The consensus among those on the right-hand second row of the court room yesterday was that the defense’s rambling, repetitive approach to cross examination is a deliberate strategy to wear the jury down — to lull them into reasonable doubt by making Fitzgerald’s crisp narrative (Basically: “He lied. And he meant to lie.”) seem like a distant memory.
The strategy is working on reporters, at least. The long-winded explication of minor incidents (remember the great Buffalo News Mark Sommers controversy of 2004!?!), plus the warm room and the white noise machine that renders sidebar conversations inaudible has certainly seemed to heighten the suggestibility of some press commentators on the trial.
Hence the mainstream media’s uniformity of coverage regarding yesterday’s testimony. All together now: Isn’t it weird to see Tim Russert answering questions, instead of asking them? This was the main thrust of the stories in both the WP and NYT, as well as Forbes. At least when bloggers are being lazy, they get to stay in their pajamas.

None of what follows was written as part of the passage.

{"series": "A free film of tetragonal (P4₂/nmc) HfO2 with (110) faces, 6 layers of cations thick, at its crystal's own lattice, with n × (HF taken up) on each face of the cell", "what_changes": "the number n", "about": "These values are gathered from the members' own records, and the series may have further members that aren't given here. A pair of members is compared in the methods that have both. The methods disagree on it if two put it in opposite orders, each by more than any stated margin, and it's otherwise too close to tell if one is within that margin. Signs are counted likewise. A percentage is null where the mean size is within the margin. Agreement between methods doesn't show that they're right.", "quantities": [{"quantity": "the mean surface energy of its two faces, against free HF at 0 K, in J/m²", "methods_and_checks": ["Single points, in VASP unless another code is named, on r²SCAN+rVV10 structures that the learned potential PET-MAD searched, at 0 K with static nuclei. One-shot HSE06 is HSE06's energy and levels on r²SCAN+rVV10's orbitals, without self-consistency. It hasn't been checked against measurements. A search with twice the effort, from another seed, found a lower form, by over 0.02 J/m², in 4 of 34 films with an ending or moved ions that keep their phase. The largest gain was 0.09 J/m², or 8% of their mean surface energy."], "members": [{"member": "n = 1", "note": "A film that fails our marks for this phase is 0.74 J/m² lower in r²SCAN+rVV10. Any faces with which it leaves its phase are passed over, so its faces needn't be those that it has at other thicknesses.", "r²SCAN+rVV10": 0.693, "r²SCAN": 0.499, "PBEsol": 0.504, "LDA": 0.548, "one-shot HSE06": 0.505, "HSE06": 0.502}, {"member": "n = 2", "note": "A film that fails our marks for this phase is 0.19 J/m² lower in r²SCAN+rVV10. Any faces with which it leaves its phase are passed over, so its faces needn't be those that it has at other thicknesses.", "r²SCAN+rVV10": -1.042, "r²SCAN": -1.132, "PBEsol": -1.001, "LDA": -1.262, "one-shot HSE06": -0.958, "HSE06": -0.959}], "agreement": {"margin": 0.02, "all methods": {"on_each_member's_sign": {"agree": 2, "disagree": 0}, "on_each_pair's_order": {"agree": 1, "disagree": 0}}, "r²SCAN against r²SCAN+rVV10": {"on_each_member's_sign": {"agree": 2, "disagree": 0}, "on_each_pair's_order": {"agree": 1, "disagree": 0}, "mean_difference": -0.142, "mean_absolute_difference_as_percent_of_the_mean_size": 16.4, "mean_absolute_difference_in_changes_between_members_as_percent_of_their_mean_size": 6.0}, "PBEsol against r²SCAN+rVV10": {"on_each_member's_sign": {"agree": 2, "disagree": 0}, "on_each_pair's_order": {"agree": 1, "disagree": 0}, "mean_difference": -0.074, "mean_absolute_difference_as_percent_of_the_mean_size": 13.3, "mean_absolute_difference_in_changes_between_members_as_percent_of_their_mean_size": 13.3}, "LDA against r²SCAN+rVV10": {"on_each_member's_sign": {"agree": 2, "disagree": 0}, "on_each_pair's_order": {"agree": 1, "disagree": 0}, "mean_difference": -0.182, "mean_absolute_difference_as_percent_of_the_mean_size": 21.0, "mean_absolute_difference_in_changes_between_members_as_percent_of_their_mean_size": 4.3}, "one-shot HSE06 against r²SCAN+rVV10": {"on_each_member's_sign": {"agree": 2, "disagree": 0}, "on_each_pair's_order": {"agree": 1, "disagree": 0}, "mean_difference": -0.052, "mean_absolute_difference_as_percent_of_the_mean_size": 15.7, "mean_absolute_difference_in_changes_between_members_as_percent_of_their_mean_size": 15.7}, "HSE06 against r²SCAN+rVV10": {"on_each_member's_sign": {"agree": 2, "disagree": 0}, "on_each_pair's_order": {"agree": 1, "disagree": 0}, "mean_difference": -0.054, "mean_absolute_difference_as_percent_of_the_mean_size": 15.8, "mean_absolute_difference_in_changes_between_members_as_percent_of_their_mean_size": 15.8}}}, {"quantity": "the film's energy over the compound's usual crystal, against free HF at 0 K, in meV per cation", "methods_and_checks": ["Single points, in VASP unless another code is named, on r²SCAN+rVV10 structures that the learned potential PET-MAD searched, at 0 K with static nuclei. One-shot HSE06 is HSE06's energy and levels on r²SCAN+rVV10's orbitals, without self-consistency. It hasn't been checked against measurements. A search with twice the effort, from another seed, found a lower form, by over 0.02 J/m², in 4 of 34 films with an ending or moved ions that keep their phase. The largest gain was 0.09 J/m², or 8% of their mean surface energy."], "members": [{"member": "n = 1", "note": "A film that fails our marks for this phase is 0.74 J/m² lower in r²SCAN+rVV10. Any faces with which it leaves its phase are passed over, so its faces needn't be those that it has at other thicknesses.", "r²SCAN+rVV10": 315.2, "r²SCAN": 282.5, "PBEsol": 271.0, "LDA": 262.7, "one-shot HSE06": 292.0, "HSE06": 290.5}, {"member": "n = 2", "note": "A film that fails our marks for this phase is 0.19 J/m² lower in r²SCAN+rVV10. Any faces with which it leaves its phase are passed over, so its faces needn't be those that it has at other thicknesses.", "r²SCAN+rVV10": -154.1, "r²SCAN": -158.7, "PBEsol": -135.8, "LDA": -226.9, "one-shot HSE06": -103.6, "HSE06": -104.8}], "agreement": {"margin": 3.0, "all methods": {"on_each_member's_sign": {"agree": 2, "disagree": 0}, "on_each_pair's_order": {"agree": 1, "disagree": 0}}, "r²SCAN against r²SCAN+rVV10": {"on_each_member's_sign": {"agree": 2, "disagree": 0}, "on_each_pair's_order": {"agree": 1, "disagree": 0}, "mean_difference": -18.6, "mean_absolute_difference_as_percent_of_the_mean_size": 7.9, "mean_absolute_difference_in_changes_between_members_as_percent_of_their_mean_size": 6.0}, "PBEsol against r²SCAN+rVV10": {"on_each_member's_sign": {"agree": 2, "disagree": 0}, "on_each_pair's_order": {"agree": 1, "disagree": 0}, "mean_difference": -13.0, "mean_absolute_difference_as_percent_of_the_mean_size": 13.3, "mean_absolute_difference_in_changes_between_members_as_percent_of_their_mean_size": 13.3}, "LDA against r²SCAN+rVV10": {"on_each_member's_sign": {"agree": 2, "disagree": 0}, "on_each_pair's_order": {"agree": 1, "disagree": 0}, "mean_difference": -62.7, "mean_absolute_difference_as_percent_of_the_mean_size": 26.7, "mean_absolute_difference_in_changes_between_members_as_percent_of_their_mean_size": 4.3}, "one-shot HSE06 against r²SCAN+rVV10": {"on_each_member's_sign": {"agree": 2, "disagree": 0}, "on_each_pair's_order": {"agree": 1, "disagree": 0}, "mean_difference": 13.7, "mean_absolute_difference_as_percent_of_the_mean_size": 15.7, "mean_absolute_difference_in_changes_between_members_as_percent_of_their_mean_size": 15.7}, "HSE06 against r²SCAN+rVV10": {"on_each_member's_sign": {"agree": 2, "disagree": 0}, "on_each_pair's_order": {"agree": 1, "disagree": 0}, "mean_difference": 12.3, "mean_absolute_difference_as_percent_of_the_mean_size": 15.8, "mean_absolute_difference_in_changes_between_members_as_percent_of_their_mean_size": 15.8}}}, {"quantity": "the film's gap, in eV", "methods_and_checks": ["Single points, in VASP unless another code is named, on r²SCAN+rVV10 structures that the learned potential PET-MAD searched, at 0 K with static nuclei. One-shot HSE06 is HSE06's energy and levels on r²SCAN+rVV10's orbitals, without self-consistency. The crystals' ionisation energies in HSE06, one-shot or self-consistent, against 9 from photoemission on oxides and GaN: 7% off on average (our mark is 10%), and 3 are too large in size; the changes between them are 71% off (mark 50%), and 24 of 27 go the right way. This missed our marks. A search with twice the effort, from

But yesterday’s questioning also revealed a deeper and more subtle irony, one that, so far, has only been seized upon by bloggers: Tim Russert’s initial righteous refusal to submit to a grand jury subpoena about his conversations with Scooter Libby came after he had already talked quite freely with an FBI agent about that very conversation.
Russert’s defense for the change of heart (“Let me tell you about Scooter” vs. “I am a journalist and that is all you will get from me!”) cuts some very fine distinctions. First, Russert argued that the FBI agent asked only about his end of the conversation, based on information he had already gotten from Libby. By this logic, Russert was not revealing his source nor was he telling the FBI what information he got from the source. All of which makes sense — except when you recall Russert and NBC’s later motion to quash the subpoena claimed that Libby was a source, and that Russert would refuse to even acknowledge that the conversation took place, much less confirm his exact words in it.
The other straw Russert grasped has slightly more substance: He talked to the FBI agent because the agent’s questions were limited in scope. The initial grand jury subpoena, on the other hand, could have led to a “fishing expedition,” requiring Russert to admit to all sort of conversations with all sorts of officials. Ultimately, Russert did comply with the subpoena, after negotiating with the special counsel to also limit the scope of his questions.
I have no idea what the jury might make of Russert’s wriggliness. It may seem a straightforward case of hypocrisy — certainly, that’s what the defense would like the jury to think, a position that, oddly, puts the Libby defense team squarely on the side of the lefty blogosphere. Of course, Libby’s lawyers have different reasons for wanting to make Russert seem slimy.
For the lawyers, it just goes to the general atmosphere of mistrust of reporters they’d like to sow among the jury. For the lefty blogosphere, it’s part of their long-running feud against the mainstream media, proving yet again that Washington is one roving cocktail party where no one is serious about the news and personal relationships trump national interest, and, even more specifically, that Russert unnecessarily gummed up the wheels of justice, thus preventing Fitzgerald from moving more quickly to … to … I suppose get Libby on trial even earlier.
The media’s knee-jerk reaction to subpoenas probably doesn’t make sense to anyone whose livelihood is not wrapped up in the conventions of traditional journalism. Under those conventions, all threats to the First Amendment must be answered in a tone of high moral dudgeon. These proclamations look pompous and self-serving when deployed by the GE-owned broadcast network on the part of a well-paid talk show host — over a matter that has at its core shockingly petty yet potentially criminal behavior on the part of the Office of the Vice President. But remember, the no less jowly but exponentially sleazier Larry Flynt got to play a similar role, trying to protect subject matter less tragic but just as disgusting. The press doesn’t get to pick its martyrs — and those who really want the role are rarely the ones you want to see in it.